What is being asked:
Use the passage on purifying the passions to answer these questions.
1. Into what must uncontrolled rage be turned?
2. By what means above all are the passions purified on the level of the body?
3. Which term does Evagrius use for "dispassion"?

Some of them, however, adopt a more positive standpoint,
regarding the passions as dynamic impulses originally placed in man by
God, and so fundamentally good, although at present distorted by sin.
On this second and more subtle view, our aim is not to eliminate
the passions but to redirect their energy. Uncontrolled rage must be turned into righteous indignation,
spiteful jealousy into zeal for the truth, sexual lust into an eros
that is pure in its fervour. The passions, then are to be purified, not killed; to be
educated, not eradicated; to be used positively, not negatively. To ourselves and to others we say, not ‘Suppress’, but
‘Transfigure.’
This
effort to purify the passions needs to be carried out on the level of
both soul and body. On the
level of the soul they are purified through prayer, through the regular
use of the sacraments of Confession and communion, through daily reading
of Scripture, through feeding our mind with the thought of what is good,
through practical acts of loving service to others. On the level of the body they are purified above all through
fasting and abstinence, and through frequent prostrations during the
time of prayer. Knowing
that man is not an angle but a unity of body and soul, the Orthodox
Church insists upon the spiritual value of bodily fasting. We do not fast because there is anything in itself unclean about
the act of eating and drinking. Food
and drink are on the contrary God’s gift, from which we are to partake
with enjoyment and gratitude. We
fast, not because we despise the divine gift, but so as to make
ourselves aware that it is indeed a gift – so as to purify our eating
and drinking, and to make them, no longer a concession to greed, but a
sacrament and means of communion with the Giver. Understood in this way, ascetic fasting is directed, not against
the body, but against the flesh. Its
aim is not destructively to weaken the body, but creatively to render
the body more spiritual.
Purification
of the passions leads eventually, by God’s grace, to what Evagrius
terms apatheia or ‘dispassion’. By this he means, not a negative condition of indifference or
insensitivity in which we no longer feel temptation, but a
positive state of reintegration and spiritual freedom in which we no
longer yield to temptation. Perhaps apatheia can best be translated ‘purity of
heart’. It signified
advancing from instability to stability, from duplicity to simplicity or
singleness of heart, from the immaturity of fear and suspicion to the
maturity of innocence and trust. For
Evagrius dispassion and love are integrally connected, as the two sides
of a coin. If you lust, you
cannot love. Dispassion
means that we are no longer dominated by selfishness and uncontrolled
desire, and so we become capable of true love.

Given information:
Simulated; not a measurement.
{"film": "amorphous In–Ga–Zn oxide (In:Ga:Zn = 2:3:1)", "defect": "a proton", "series": "Protons in whole cells of amorphous In–Ga–Zn oxides, from film to film", "method": "Plane-wave PAW DFT in our DFT code, at the one k-point (¼, ¼, ¼) and at the film's own fixed lattice. r²SCAN found the structures, with the middle of a smooth cutoff at 330 eV in the searches and then at 540 eV. HSE06, DD-PBE0 and HISS are single points at those structures, at 510 eV. DD-PBE0 has 1/ε∞ = 0.282 of exact exchange, by the film's calculated ε∞, and HISS is a double range-separated hybrid. An even number of electrons was relaxed without spin, and then tested for a lower magnetic state in r²SCAN, but not in the hybrids. \"HSE06, relaxed\" has each structure converged again in HSE06. The search alone was at the k-point (½, ½, ½). A site is named by the metals about its O in the perfect film. The proton was relaxed from three starts on every O, and from more on the lower ones, with no anneal of the film. The hydride was relaxed in holes throughout the cell, and again about the lowest. A minimum or a hop wasn't kept if its atoms that move over 0.5 Å are 20 or more, and form a chain across the cell, and so join their own images. A glass can relax for good when it's disturbed. So at low or limiting minima the defect was undone and the film relaxed, and any gain of over 0.05 eV was added back there, and at each minimum that is nearer to that film than to the first. That test can miss a gain, so a low site may still owe some of its depth to one. It can also find a gain that a form hadn't taken, which puts that form too high. At −1, H was also searched throughout the cell as a hydroxyl beside two electrons that metals trap, mostly by drawing two metals together as the O between them made way. That search was at (¼, ¼, ¼), and passed over any form whose undoing left the glass itself lower. Each such form has its own correction for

Written response:
1. Righteous indignation.
2. Fasting and abstinence, and frequent prostrations during the time of prayer.
3. Apatheia.